I am overwhelmed with emotions that I can’t make sense of. Ultimately I feel very blessed to be home, in my bed, in Israel. I feel proud to be a Jew in a generation that has always known a State of Israel and that those who need, have a place of refuge.
I feel disgusted by what I saw, ashamed at what was done by some and what was not done by others.
I am left confused about the nature of man by what he is capable of doing to others and also what man is capable of doing to survive.
I think of what they wore — threads barely put together and wooden shoes — as I stand in the freezing April air, not able to feel my fingers and it’s not even winter.
Of the 6 million Jews killed, I feel obligated to learn more stories ... because how many names do any of us really know? Anne Frank? Who else? Their names are in museums, but if I don’t remember, if we don’t remember their names and their stories, then they’re gone.
I feel blessed that no one I knew, no one of my family, went through these atrocities. Yet, simultaneously, I cannot understand how it happened; I cannot accept the realities, the horrors, the humiliation, the terror.
I am annoyed that more did not fight. I am frustrated that the mindset of the time was that Jews were weak and our people believed it and were brainwashed by the Germans that we deserved what happened to us.
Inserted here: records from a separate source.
{"compound": "Hf4InGaC2", "space_group": "R3m", "system": "(10-17) surface", "method": "r2SCAN", "specific surface energy [J/m2]": 1.68}
{"compound": "W₂Si₃As₃S₄", "space_group": "P6̄", "system": "temperature: 300", "method": "r²SCAN+rVV10", "max. principal κL (300 K, BTE, r2SCAN) [W m⁻¹ K⁻¹]": 92.83, "isotope-pure κph at T = 300 K, averaged over directions (BTE, r2SCAN) [W m⁻¹ K⁻¹]": 66.27, "four-phonon contribution to the total scattering rate of heat-carrying phonons at 300 K (BTE, r2SCAN) [%]": 7.5, "κ-weighted median phonon MFP (r2SCAN, BTE, 300 K) [nm]": 225.5, "phononic thermal conductivity κph parallel to the crystallographic a axis at 300 K from the BTE at the r2SCAN level [W m⁻¹ K⁻¹]": 92.83, "lattice thermal conductivity along the b axis at 300 K (BTE, r2SCAN) [W m⁻¹ K⁻¹]": 92.83}
{"compound": "AgBiS₂", "space_group": "P3₁21", "method": "HSE06", "calculated minimum direct band gap [eV]": 1.91, "calculated band gap with SOC [eV]": 1.03, "lab value": "AgBiS2 (cubic distorted rocksalt, Fm-3m): optical gap 0.9 eV (bulk)"}
{"compound": "(S4)(S6)(As4O6)2", "space_group": "Cm", "system": "(11-1) surface", "method": "r²SCAN+rVV10", "specific surface energy [J/m2]": 0.13}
DFT results

[RPA@r²SCAN] NbVB2 [Pm]: energy of mixing from NbB and VB in the Cmcm structure = 45.19 meV/atom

optB88-vdW gives BaPbTi2O6 (R3m) (remark: doubtful: the cell and its end members may not have kept one structure) a formation energy referenced to the R3m phases of BaTiO3 and PbTiO3 of 0.520 meV atom⁻¹.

With HSE06, we obtain for an O vacancy in a stack of monoclinic HfO2(010) between TiN(001) electrodes (6.9 Å from the electrode's outer plane at interface 1, in the monoclinic HfO2, at a site bonded to 4 Hf, 9.4×10¹³ per cm²) (remark: one site in one model) a charge state adopted at the electrode's Fermi energy of 0.00 e, a Bader electron transfer from the defect to the electrode of 0.00 and a d_min(Hf–Hf) across the vacancy of 3.29 angstrom.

Sc3InN4 in Cmmm, No. 65
functional: PBE0
computed smallest direct gap: 2.530 eV

CdZn2Se3 in P3m1, +1% uniaxial strain along [11-20]
functional: r2SCAN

I am frustrated that we did not protest enough when it all began. How did more not fight? How were more not willing to stand up even when waiting to enter the gas chambers or standing in line to be shot?
How did people live meters away from these camps and not do anything to stop what was going on?
Albert Einstein said, “The world is a dangerous place not because of those who do evil but because of those who look on and do nothing.” How true this is. How did they deny knowing what was going on? So many were willing to turn a deaf ear, a blind eye, or were actively indifferent. How?
I stood in front of a grave where 48 children were shot dead into a hole, like animals.
I stood in the field where Treblinka once stood, where some 1 million innocent lives were taken and now only snow covers the ground and stones placed in remembrance lay.
I walked from Auschwitz to Birkenau, a former death march for our brothers. But I was part of the March of the Living, my Israeli flag proudly wrapped around me, alongside thousands of others from all over the world.
I stood on the gravestones of named and unnamed persecuted souls singing “Hatikvah,” Israel’s national anthem.
I watched the faces of survivors, the tears that befell them.
A survivor fell to his knees, entering a room of collected shoes at Auschwitz, grabbing onto the glass case, moaning the names of his brother, his mother, his father … the family that he had lost.
This is what I saw, in part. This is what I felt, in part. It doesn’t begin to explain it all, and I don’t know if I ever will be able to understand what I just went through, to comprehend what really happened. I feel disconnected at times, which is probably a defense mechanism because a part of me does not want to allow myself to feel these emotions, unsure if I can handle the intensity of it all, not wanting to believe that it is real.
But it is real. It did happen. And we must remember.
What is HESEG?
The HESEG Foundation is a charitable foundation created by Canadians Gerry Schwartz and Heather Reisman in 2005 to provide scholarships to former lone soldiers. Lone soldiers is a term used by the Israel Defense Forces for individuals without a direct parental support system residing in Israel (i.e., parents have emigrated from Israel, parents working overseas, immigrants who arrive alone, orphans or those who have a distant relationship or are no longer in contact with their parents). Each year HESEG offers a merit scholarship to former lone soldiers who wish to remain in Israel to study after they’ve completed their military service.
Of those scholarship recipients, 26 were given an all-expense paid, five-day trip to Poland where they participated in the March of the Living held on Holocaust Memorial Day.
Elissa Zimmerman is a HESEG scholarship recipient and participated in the 2013 March of the Living. Zimmerman, 28, is a senior at Tel Aviv University, majoring in political science and Middle Eastern Studies, and is the daughter of Sybil Kaplan, formerly of Overland Park and now writes for The Chronicle from Israel.